Next, typically, the evidence obtained by police in their search of Strieff would have been inadmissible at trial by the application of the so-called Exclusionary Rule.
Simply stated, the Exclusionary Rule requires that evidence obtained illegally cannot be presented against a defendant in a criminal trial. This proscription should have applied in the Strieff case, but it was not.
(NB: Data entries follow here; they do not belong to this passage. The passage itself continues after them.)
Compound & Symmetry & System & Theory & Remark & E_form [eV] \\
\hline
LaCu4P3 (lanthanum copper phosphide) & P4/mmm & neutral missing Cu atom (VCu), 32-atom cell, from the pure elements & HSE & doubtful: it includes the strain energy of another functional's geometry & 1.05 \\
FeNiNa2F7 weberite & - & neutral Kr interstitial (Kr_{i}), 44-atom cell, from the pure elements & r²SCAN & not the ground state; doubtful: it includes the strain energy of another functional's geometry & 2.10 \\
Ba2Pd3AgSb4 (barium palladium silver antimonide) & P-4m2 & neutral B interstitial (B_{i}), 30-atom cell, from the pure elements & PET-MAD-S 1.6 (machine-learned potential) & - & 1.67 \\
Zr4O & R-3 & neutral Zr interstitial, 30-atom cell, Zr-rich & r²SCAN+SOC & doubtful: it includes the strain energy of another functional's geometry & 3.08 \\
SrMgCu2Si2 (strontium magnesium copper silicide) & P-3m1 & neutral Cu-on-Mg antisite defect (CuMg), 24-atom cell, from the pure elements & r²SCAN & - & 0.81 \\
RbBaHgBi intermetallic & F-43m & neutral Ba-on-Rb antisite defect (BaRb), 32-atom cell, from the pure elements & GGA-PBEsol & doubtful & -0.85 \\
CuO (copper oxide) & I4/m & neutral H interstitial (H_{i}), 32-atom cell, O-rich & r²SCAN+D3(BJ) & - & -0.09 \\
TaNb14Sb (tantalum niobium antimonide) & P4/mmm & neutral missing Nb atom (VNb) (site 1 of 5), 32-atom cell, from the pure elements & r²SCAN & - & 2.80 \\
SnSi3C & R3m & neutral missing Si atom (VSi) (site 6 of 6), 40-atom cell, from the pure elements & HSE & doubtful: it includes the strain energy of another functional's geometry & -0.44 \\
LaZrNi8B2 (lanthanum zirconium nickel boride) & P6/mmm & neutral Zr-on-Ni antisite defect (ZrNi) (6-fold site), 36-atom cell, from the pure elements & HSE & doubtful: it includes the strain energy of another functional's geometry & -0.09 \\
Ga2In2S3Se & R3m & neutral S-on-In antisite defect (SIn) (site 2 of 2), 32-atom cell, from the pure elements & LDA & doubtful: it includes the strain energy of another functional's geometry & 2.59 \\
NbW4CrN6 (niobium tungsten chromium nitride) & P-6m2 & neutral missing N atom (VN) (next to 6 W), 48-atom cell, from the pure elements & PET-OMat-S (machine-learned potential) & not the ground state & 0.44 \\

In an article for the Mises Institute, Tate Fegley explained the reason the rule was not applied in this case:
The Court argues in Strieff that the exclusionary rule does not apply because Detective Fackrell’s illegal search was “an isolated instance of negligence” and not “part of any systemic or recurrent police misconduct.” If it were to apply, his misconduct would have to be “purposeful or flagrant” because the purpose of the exclusionary rule is to deter future police misconduct. Though this reasoning should be rejected (because misconduct is misconduct and ought to have consequences whether it was done in good faith or was flagrant), it is also completely false, as pointed out by Justice Sotomayor in her dissent. Detective Fackrell knew exactly what he was doing in checking Mr. Strieff’s ID (to find an arrest warrant so that he could search his person) and this is not an infrequent tactic of the Salt Lake City police, as acknowledged by the Utah Supreme Court.
Perhaps the most important point to be taken from the case of the state of Utah v. Edward Strieff is that the U.S. Supreme Court openly admits that the defendant was denied his rights as protected by the Fourth Amendment.
In the court’s majority opinion, as delivered by Justice Clarence Thomas, “even when there is a Fourth Amendment violation, [the] exclusionary rule does not apply when the costs of exclusion outweigh its deterrent benefits.”
In plain English, Justice Thomas and his brethren on the Supreme Court have decided that rather than have the rights of the people be protected against government intrusion as intended by the Constitution, those rights can be denied when the black-robed oligarchs rule that one’s rights are less valuable than the evidence obtained by their violation.
The assumption by the Supreme Court of legislative powers (and other unconstitutional usurpations) is not new. For decades, the high court has benefited from its efforts to accumulate political power into its own hands. The problem, of course, is that these judges were never elected by the people who are the ultimate sovereigns, and thus they are not accountable for their actions, even when those actions abridge the fundamental liberties of the people themselves.
In 1973, noted economist of the Austrian school Murray Rothbard commented on the consolidation of power perpetrated by the Supreme Court and permitted by its sister branches of the federal government:
It is true that, in the United States, at least, we have a constitution that imposes strict limits on some powers of government. But, as we have discovered in the past century, no constitution can interpret or enforce itself; it must be interpreted by men. And if the ultimate power to interpret a constitution is given to the government’s own Supreme Court, then the inevitable tendency is for the Court to continue to place its imprimatur on ever-broader powers for its own government.
Thomas Jefferson had something to say on this subject, too. In 1804, he wrote that giving the Supreme Court power to declare unconstitutional acts of the legislature or executive “would make the judiciary a despotic branch.” He noted that “nothing in the Constitution” gives the Supreme Court that right.
Finally, in his 1887 book The Constitutional Law of the United States of America, renowned German-American constitutional scholar Hermann Von Holst wrote, regarding the “aristocracy of the robe,” “That our national government, in any branch of it, is beyond the reach of the people; or has any sort of ‘supremacy’ except a limited measure of power granted by the supreme people is an error.”
In light of the declaration by the Supreme Court that the rights of the people protected by the Fourth Amendment are enjoyed only according to its good will and pleasure, the rule of law seems, once again, to be a relic of our once republican past.